> [EXERCISE AIM]
Using the court ruling on a discretionary stay, explain in one to three sentences why the Court finds that the factor of irreparable injury is not particularly persuasive.

As noted above, Moving Defendants also argue that the Court may use its discretion to stay the action in the interests of promoting justice and judicial economy. Thus, the Court reviews elements of a discretionary stay below.     

 

1.     Likelihood of Success on the Merits

 

Moving Defendants argue that they are likely to succeed on the merits of the appeal.

However, Moving Defendants do not present argument on how they would succeed on the merits, admitting that the EFAA was enacted in 2022 and because of this, there is limited authority addressing its interpretation and application. Instead, Moving Defendants assert that the appeal will be addressing “substantial” legal questions. The Court agrees as it too analyzed these substantial legal questions. However, this Court came to the conclusion that the EFAA barred arbitration of Plaintiff’s entire suit. As such, the Court believes this factor weighs in favor of Plaintiff absent any argument from Moving Defendants as to how they are likely to succeed on the merits of their case.

 

2.     Irreparable Injury from Denial of a Stay

 

Next, Moving Defendants contend they will suffer irreparable injury if forced to continue litigating this case while its appeal is pending. Moving Defendants contend that they would be forced to engage in, potentially, meaningless, expensive, and burdensome litigation that could have been avoided had the case simply been stayed pending the appeal. However, the Court finds that this factor is not particularly persuasive. Is this case is merely in it infancy as far as litigation goes, the Parties would proceed in discovery in either forum. Plaintiff also points out that Moving Defendants refused to stipulate to a request for calendar preferences and expedited briefing schedule for the appeal process, and that for these reasons, Moving Defendants are not concerned with speed or economy.

> [DATA BELOW]
Crystal	Space group	Functional	Largest atomic moment [μB]	Magnetisation [T]	Size of the spin polarisation at Fermi level [%]	Lead of parallel spins over the best other order [meV per magnetic atom]
C14 Laves phase NbFe2	P63/mmc	DFT-r2SCAN	2.61	1.26	44	25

> [OUTPUT]
The Court finds this factor not particularly persuasive because the case is merely in its infancy as far as litigation goes, and the Parties would proceed in discovery in either forum.